Over the long term of course the goal is repairing democracy and diminishing intolerance and for this promoting cross-cutting cleavages within civil society and political organizations is absolutely necessary. (Here, recent debates about ideological diversity and the new grassroots activism within the Democratic party is relevant.) Scholars have long recognized the necessity of cross-cutting cleavages to healthy democracy. In his classic study, the Social Requisites of Democracy, Seymour Martin Lipset, for example, noted that “the available evidence suggests that the chances for stable democracy are enhanced to the extent that groups and individuals have a number of cross-cutting, politically relevant affiliations”.
More specifically, research has linked cross-cutting cleavages with toleration, moderation and conflict prevention.

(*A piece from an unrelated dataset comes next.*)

for predicting no change, though it beat that against devices"}}, "limits": "This is an ideal, clean and static contact to an undoped sheet, unlike a metal that is evaporated straight onto one. The free sheet's edges are moved rigidly, which leaves out the contact's screening of the gap and the mixing of their states. Barriers read from transistors can be far lower. Only pure Fe, Co and Ni have spin, and no charge density wave is looked for, though a contact's free top layer can relax into one. The sheet can shift one thin slab's work function by up to about 0.3 eV.", "definitions": "The electron barrier is the sheet's conduction edge less the Fermi level, and the hole barrier the Fermi level less its valence edge. The spacing is between the two facing planes of atoms. The work of separation parts the two without letting either relax.", "free_sheet": {"structure": "2H", "lattice_A": [3.17, 3.17], "ionisation_energy_eV": 5.89, "electron_affinity_eV": 3.823}, "values": {"electron_barrier_eV": 1.066, "hole_barrier_eV": 1.0, "work_function_of_slab_underside_eV": 4.84, "vacuum_level_change_on_adding_sheet_eV": 0.06, "rigid_work_of_separation_J_per_m2": 0.293, "spacing_between_outer_planes_A": 3.324}, "cells": [{"contact_thickness": "2 layers", "contact_strains": [0.0197, -0.0127], "area_A2": 139.2, "weight": 1, "values": {"electron_barrier_eV": 1.066, "hole_barrier_eV": 1.0, "work_function_of_slab_underside_eV": 4.84, "vacuum_level_change_on_adding_sheet_eV": 0.06, "rigid_work_of_separation_J_per_m2": 0.293, "spacing_between_outer_planes_A": 3.324}, "largest_force_eV_per_A": 0.003, "structure_from_learned_potential": {"cell_A": [[-3.17, 10.98, 0.0], [-12.678, 0.0, 0.0], [0.0, 0.0, 34.935]], "symbols": ["W", "S", "S", "W", "S", "S", "W", "S", "S", "W", "S", "S", "W", "S", "S", "W", "S", "S", "W", "S", "S", "W", "S", "S", "W", "S", "S", "W", "S", "S", "W", "S", "S", "W", "S", "S", "W", "S", "S", "W", "S", "S", "W", "S", "S", "W", "S", "S", "S", "S", "S", "S", "S", "S", "S", "S", "S", "S", "S", "Zr", "Zr", "Zr", "Zr", "Zr", "Zr", "Zr", "Zr", "Zr", "Zr", "Zr", "Si", "Si", "Si", "Si", "Si", "Si", "Si", "Si", "Si", "Si", "Si", "Si", "Si", "Si", "Si", "Si", "Si", "Si", "Si", "Si", "Si", "Si", "Zr", "Zr", "Zr", "Zr", "Zr", "Zr", "Zr", "Zr", "Zr", "Zr", "Zr", "S", "S", "S", "S", "S", "S", "S", "S", "S", "S", "S", "S", "S", "S", "S", "S", "S", "S", "S", "S", "S", "S", "Zr", "Zr", "Zr", "Zr", "Zr", "Zr", "Zr", "Zr", "Zr", "Zr", "Zr", "Si", "Si", "Si", "Si", "Si", "Si", "Si", "Si", "Si", "Si", "Si", "Si", "Si", "Si", "Si", "Si", "Si", "Si", "Si", "Si", "Si", "Si", "Zr", "Zr", "Zr", "Zr", "Zr", "Zr", "Zr", "Zr", "Zr", "Zr", "Zr", "S", "S", "S", "S", "S", "S", "S", "S", "S", "S", "S"], "positions_A": [[-16.329, 6.746, 26.328], [-16.332, 8.574, 27.891], [-16.325, 8.577, 24.763], [-17.914, 9.49, 26.332], [-17.912, 11.32, 27.893], [-17.918, 11.322, 24.765], [-19.5, 12.235, 26.34], [-19.492, 14.067, 27.899], [-19.508, 14.066, 24.774], [-21.086, 14.979, 26.349], [-21.072, 16.813, 27.907], [-21.097, 16.808, 24.785], [-13.159, 6.747, 26.349], [-13.171, 8.575, 27.916], [-13.143, 8.582, 24.797], [-14.745, 9.491, 26.341], [-14.755, 11.319, 27.907], [-14.728, 11.325, 24.786], [-16.33, 12.235, 26.333], [-16.339, 14.063, 27.9], [-16.315, 14.068, 24.776], [-17.914, 14.98, 26.33], [-17.921, 16.808, 27.894], [-17.903, 16.812, 24.767], [-9.99, 6.746, 26.373], [-9.99, 8.577, 27.936], [-9.99, 8.573, 24.811], [-11.574, 9.492, 26.371], [-11.579, 11.323, 27.933], [-11.572, 11.321, 24.81], [-13.159, 12.238, 26.364], [-13.167, 14.067, 27.927], [-13.154, 14.07, 24.804], [-14.744, 14.982, 26.356], [-14.754, 16.81, 27.922], [-14.732, 16.818, 24.801], [-6.822, 6.743, 26.361], [-6.807, 8.58, 27.916], [-6.835, 8.569, 24.798], [-8.407, 9.488, 26.369], [-8.394, 11.325, 27.923], [-8.417, 11.31, 24.804], [-9.991, 12.234, 26.372], [-9.982, 14.069, 27.927], [-9.997, 14.056, 24.807], [-11.575, 14.979, 26.372], [-11.57, 16.812, 27.932], [-11.578, 16.804, 24.811], [-6.048, 8.983, 21.341], [-4.03, 5.986, 21.347], [-2.015, 2.991, 21.349], [0.001, -0.003, 21.344], [-10.946, 9.977, 21.349], [-8.931, 6.99, 21.348], [-6.915, 3.999, 21.342], [-4.897, 1.003, 21.339], [-13.83, 7.979, 21.342], [-11.811, 4.981, 21.341], [-9.792, 1.987, 21.343], [-6.48, 6.487, 20.385], [-4.463, 3.493, 20.39], [-2.445, 0.498, 20.392], [-3.598, 8.482, 20.394], [-11.377, 7.484, 20.385], [-9.361, 4.49, 20.387], [-7.344, 1.496, 20.386], [-8.498, 9.482, 20.385], [-1.581, 5.488, 20.392], [-12.242, 2.493, 20.389], [-13.395, 10.478, 20.384], [-5.041, 7.486, 18.218], [-3.024, 4.491, 18.218], [-1.007, 1.497, 18.218], [-14.839, 9.482, 18.217], [-9.94, 8.484, 18.216], [-7.923, 5.49, 18.216], [-5.906, 2.496, 18.217], [-7.058, 10.481, 18.217], [-12.822, 6.487, 18.217], [-10.804, 3.493, 18.217], [-8.787, 0.498, 18.216], [-7.492, 7.984, 18.226], [-5.474, 4.989, 18.227], [-3.457, 1.995, 18.228], [-4.61, 9.98, 18.228], [-12.39, 8.981, 18.226], [-10.372, 5.987, 18.227], [-8.356, 2.993, 18.227], [-9.509, 10.978, 18.227], [-2.593, 6.985, 18.228], [-13.254, 3.991, 18.228], [-11.237, 0.996, 18.227], [-6.051, 8.983, 16.052], [-4.034, 5.989, 16.052], [-2.017, 2.994, 16.052], [0.0, 0.0, 16.052], [-10.949, 9.982, 16.052], [-8.932, 6.987, 16.052], [-6.915, 3.993, 16.052], [-4.898, 0.998, 16.052], [-13.831, 7.985, 16.052], [-11.814, 4.991, 16.052], [-9.797, 1.996, 16.052], [-6.483, 6.488, 15.166], [-4.466, 3.494, 15.166], [-2.449, 0.499, 15.166], [-3.602, 8.484, 15.166], [-11.382, 7.486, 15.166], [-9.365, 4.492, 15.166], [-7.348, 1.497, 15.166], [-8.5, 9.482, 15.166], [-1.585, 5.49, 15.166], [-12.246, 2.495, 15.166], [-13.398, 10.481, 15.166], [-6.051, 8.983, 13.184], [-4.034, 5.989, 13.184], [-2.017, 2.994, 13.184], [0.0, 0.0, 13.184], [-10.949, 9.982, 13.184], [-8.932, 6.987, 13.184], [-6.915, 3.993, 13.184], [-4.898, 0.998, 13.184], [-13.831, 7.985, 13.184], [-11.814, 4.991, 13.184], [-9.797, 1.996, 13.184], [-6.483, 6.488, 12.298], [-4.466, 3.494, 12.298], [-2.449, 0.499, 12.298], [-3.602, 8.484, 12.298], [-11.382, 7.486, 12.298], [-9.365, 4.492, 12.298], [-7.348, 1.497, 12.298], [-8.5, 9.482, 12.298], [-1.585, 5.49, 12.298], [-12.246, 2.495, 12.298], [-13.398, 10.481, 12.298], [-5.042, 7.486, 10.126], [-3.026, 4.492, 10.126], [-1.008, 1.497, 10.126], [-14.839, 9.482, 10.126], [-9.941, 8.484, 10.126], [-7.924, 5.49, 10.126], [-5.907, 2.495, 10.126], [-7.059, 10.481, 10.126], [-12.822, 6.488, 10.126], [-10.805, 3.494, 10.126], [-8.788, 0.499, 10.126], [-7.492, 7.985, 10.126], [-5.475, 4.991, 10.126], [-3.458, 1.996, 10.126], [-4.61, 9.982, 10.126], [-12.39, 8.983, 10.126], [-10.373, 5.989, 10.126], [-8.356, 2.994, 10.126], [-9.509, 10.98, 10.126], [-2.593, 6.987, 10.126], [-13.254, 3.993, 10.126], [-11.238, 0.998, 10.126], [-6.051, 8.983, 7.956], [-4.034, 5.989, 7.956], [-2.017, 2.994, 7.956], [0.0, 0.0, 7.956], [-10.949, 9.982, 7.956], [-8.932, 6.987, 7.956], [-6.915, 3.993, 7.956], [-4.898, 0.998, 7.956], [-13.831, 7.985, 7.956], [-11.814, 4.991, 7.956], [-9.797, 1.996, 7.956], [-6.483, 6.488, 7.0], [-4.466, 3.494, 7.0], [-2.449, 0.499, 7.0], [-3.602, 8.484, 7.0], [-11.382, 7.486, 7.0], [-9.365, 4.492, 7.0], [-7.348, 1.497, 7.0], [-8.5, 9.482, 7.0], [-1.585, 5.49, 7.0], [-12.246, 2.495, 7.0], [-13.398, 10.481, 7.0]]}, "structure_after_dft": {"cell_A": [[-3.17, 10.98, 0.0], [-12.678, 0.0, 0.0], [0.0, 0.0, 34.935]], "symbols": ["W", "S", "S", "W", "S", "S", "W", "S", "S", "W", "S", "S", "W", "S", "S", "W", "S", "S", "W", "S", "S", "W", "S", "S", "W", "S", "S", "W", "S", "S", "W", "S", "S", "W", "S", "S", "W", "S", "S", "W", "S", "S", "W", "S", "S", "W", "S", "S", "S", "S", "S", "S", "S", "S", "S", "S", "S", "S", "S", "Zr", "Zr", "Zr", "Zr", "Zr", "Zr", "Zr", "Zr", "Zr", "Zr", "Zr", "Si", "Si", "Si", "Si", "Si", "Si", "Si", "Si", "Si", "Si", "Si", "Si", "Si", "Si", "Si", "Si", "Si", "Si", "Si", "Si", "Si", "Si", "Zr", "Zr", "Zr", "Zr", "Zr", "Zr", "Zr", "Zr", "Zr", "Zr", "Zr", "S", "S", "S", "S", "S", "S", "S", "S", "S", "S", "S", "S", "S", "S", "S", "S", "S", "S", "S", "S", "S", "S", "Zr", "Zr", "Zr", "Zr", "Zr", "Zr", "Zr", "Zr", "Zr", "Zr", "Zr", "Si", "Si", "Si", "Si", "Si", "Si", "Si", "Si", "Si", "Si", "Si", "Si", "Si", "Si", "Si", "Si", "Si", "Si", "Si", "Si", "Si", "Si", "Zr", "Zr", "Zr", "Zr", "Zr", "Zr", "Zr", "Zr", "Zr", "Zr", "Zr", "S", "S", "S", "S", "S", "S", "S", "S", "S", "S", "S"], "positions_A": [[-16.326, 6.746, 26.228], [-16.326, 8.575, 27.792], [-16.326, 8.58, 24.662], [-17.912, 9.492, 26.235], [-17.905, 11.322, 27.795], [-17.919, 11.323, 24.666], [-19.497, 12.237, 26.245], [-19.484, 14.068, 27.804], [-19.512, 14.066, 24.676], [-21.082, 14.981, 26.258], [-21.065, 16.815, 27.815], [-21.101, 16.808, 24.691], [-13.156, 6.752, 26.25], [-13.17, 8.578, 27.819], [-13.136, 8.589, 24.698], [-14.74, 9.495, 26.24], [-14.754, 11.32, 27.809], [-14.72, 11.331, 24.685], [-16.325, 12.238, 26.231], [-16.336, 14.063, 27.8], [-16.309, 14.073, 24.673], [-17.91, 14.982, 26.227], [-17.917, 16.808, 27.794], [-17.901, 16.816, 24.665], [-9.985, 6.749, 26.281], [-9.989, 8.579, 27.845], [-9.986, 8.576, 24.716], [-11.57, 9.497, 26.277], [-11.579, 11.325, 27.842], [-11.567, 11.328, 24.714], [-13.156, 12.243, 26.27], [-13.167, 14.07, 27.836], [-13.148, 14.078, 24.711], [-14.741, 14.988, 26.26], [-14.754, 16.814, 27.828], [-14.726, 16.825, 24.706], [-6.819, 6.745, 26.272], [-6.801, 8.581, 27.827], [-6.839, 8.568, 24.706], [-8.404, 9.489, 26.282], [-8.387, 11.326, 27.836], [-8.419, 11.309, 24.716], [-9.987, 12.235, 26.285], [-9.976, 14.07, 27.842], [-9.996, 14.054, 24.719], [-11.57, 14.981, 26.284], [-11.567, 16.814, 27.845], [-11.575, 16.804, 24.718], [-6.046, 8.991, 21.366], [-4.03, 5.992, 21.371], [-2.018, 2.995, 21.374], [-0.004, -0.003, 21.37], [-10.949, 9.976, 21.38], [-8.935, 6.995, 21.378], [-6.918, 4.008, 21.37], [-4.897, 1.012, 21.364], [-13.834, 7.975, 21.365], [-11.814, 4.974, 21.366], [-9.795, 1.98, 21.373], [-6.484, 6.492, 20.408], [-4.466, 3.498, 20.41], [-2.449, 0.502, 20.412], [-3.602, 8.483, 20.413], [-11.381, 7.484, 20.41], [-9.364, 4.491, 20.41], [-7.348, 1.497, 20.409], [-8.501, 9.484, 20.408], [-1.585, 5.486, 20.412], [-12.246, 2.491, 20.41], [-13.398, 10.477, 20.41], [-5.042, 7.487, 18.243], [-3.025, 4.492, 18.243], [-1.009, 1.497, 18.244], [-14.84, 9.481, 18.244], [-9.941, 8.484, 18.244], [-7.924, 5.491, 18.244], [-5.907, 2.497, 18.244], [-7.059, 10.482, 18.244], [-12.822, 6.486, 18.244], [-10.805, 3.492, 18.244], [-8.788, 0.498, 18.244], [-7.492, 7.986, 18.253], [-5.474, 4.992, 18.253], [-3.457, 1.997, 18.253], [-4.61, 9.982, 18.253], [-12.39, 8.982, 18.254], [-10.373, 5.988, 18.254], [-8.356, 2.994, 18.254], [-9.509, 10.98, 18.253], [-2.593, 6.986, 18.253], [-13.255, 3.991, 18.253], [-11.238, 0.997, 18.253], [-6.051, 8.983, 16.064], [-4.034, 5.989, 16.064], [-2.017, 2.994, 16.064], [0.0, 0.0, 16.064], [-10.949, 9.982, 16.064], [-8.932, 6.987, 16.064], [-6.915, 3.993, 16.064], [-4.898, 0.998, 16.064], [-13.831, 7.985, 16.064], [-11.814, 4.991, 16.064], [-9.797, 1.996, 16.064], [-6.483, 6.488, 15.194], [-4.466, 3.494, 15.194], [-2.449, 0.499, 15.194], [-3.602, 8.484, 15.194], [-11.382, 7.486, 15.194], [-9.365, 4.492, 15.194], [-7.348, 1.497, 15.194], [-8.5, 9.482, 15.194], [-1.585, 5.49, 15.194], [-12.246, 2.495, 15.194], [-13.398, 10.481, 15.194], [-6.051, 8.983, 13.222], [-4.034, 5.989, 13.222], [-2.017, 2.994, 13.222], [0.0, 0.0, 13.222], [-10.949, 9.982, 13.222], [-8.932, 6.987, 13.222], [-6.915, 3.993, 13.222], [-4.898, 0.998, 13.222], [-13.831, 7.985, 13.222], [-11.814, 4.991, 13.222], [-9.797, 1.996, 13.222], [-6.483, 6.488, 12.352], [-4.466, 3.494, 12.352], [-2.449, 0.499, 12.352], [-3.602, 8.484, 12.352], [-11.382, 7.486, 12.352], [-9.365, 4.492, 12.352], [-7.348, 1.497, 12.352], [-8.5, 9.482, 12.352], [-1.585, 5.49, 12.352], [-12.246, 2.495, 12.352], [-13.398, 10.481, 12.352], [-5.042, 7.486, 10.167], [-3.026, 4.492, 10.167], [-1.008, 1.497, 10.167], [-14.839, 9.482, 10.167], [-9.941, 8.484, 10.167], [-7.924, 5.49, 10.167], [-5.907, 2.495, 10.167], [-7.059, 10.481, 10.167], [-12.822, 6.488, 10.167], [-10.805, 3.494, 10.167], [-8.788, 0.499, 10.167], [-7.492, 7.985, 10.167], [-5.475, 4.991, 10.167], [-3.458, 1.996, 10.167], [-4.61, 9.982, 10.167], [-12.39, 8.983, 10.167], [-10.373, 5.989, 10.167], [-8.356, 2.994, 10.167], [-9.509, 10.98, 10.167], [-2.593, 6.987, 10.167], [-13.254, 3.993, 10.167], [-11.238, 0.998, 10.167], [-6.051, 8.983, 8.005], [-4.034, 5.989, 8.005], [-2.017, 2.994, 8.005], [0.0, 0.0, 8.005], [-10.949, 9.982, 8.005], [-8.932, 6.987, 8.005], [-6.915, 3.993, 8.005], [-4.898, 0.998, 8.005], [-13.831, 7.985, 8.005], [-11.814, 4.991, 8.005], [-9.797, 1.996, 8.005], [-6.483, 6.488, 7.036], [-4.466, 3.494, 7.036], [-2.449, 0.499, 7.036], [-3.602, 8.484, 7.036], [-11.382, 7.486, 7.036], [-9.365, 4.492, 7.036], [-7.348, 1.497, 7.036], [-8.5, 9.482, 7.036], [-1.585, 5.49, 7.036], [-12.246, 2.495, 7.036], [-13.398, 10.481, 7.036]]}}], "run_times": ["starting structure from the learned potential PET-MAD (180 atoms): 56 s on 16 vCPUs (Intel Xeon).", "r²SCAN+rVV10 relaxation in our DFT code (180 atoms): 601 s on 60 vCPUs (AMD EPYC).", "r²SCAN+rVV10 single point in our DFT code (180 atoms): 218 s on 60 vCPUs (AMD EPYC).", "r²SCAN+rVV10 single points on the whole and its two parts in our DFT code (180 atoms): 201 s on 60 vCPUs (AMD EPYC)."]}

This too has implications for contemporary debates about “identity politics”. Perhaps ironically, identity politics is a both more powerful and efficacious for Republicans (and rightwing populists more generally) than it is for Democrats, since the former are more homogeneous.
As long, therefore, as politics is a fight between clearly bounded identity groups, appeals and threats to group identity will benefit Republicans more than Democrats, which is presumably why Steve Bannon infamously remarked that he couldn’t “get enough” of the left’s “race-identity politics”. “The longer they talk about identity politics, I got ’em … I want them to talk about race and identity … every day.”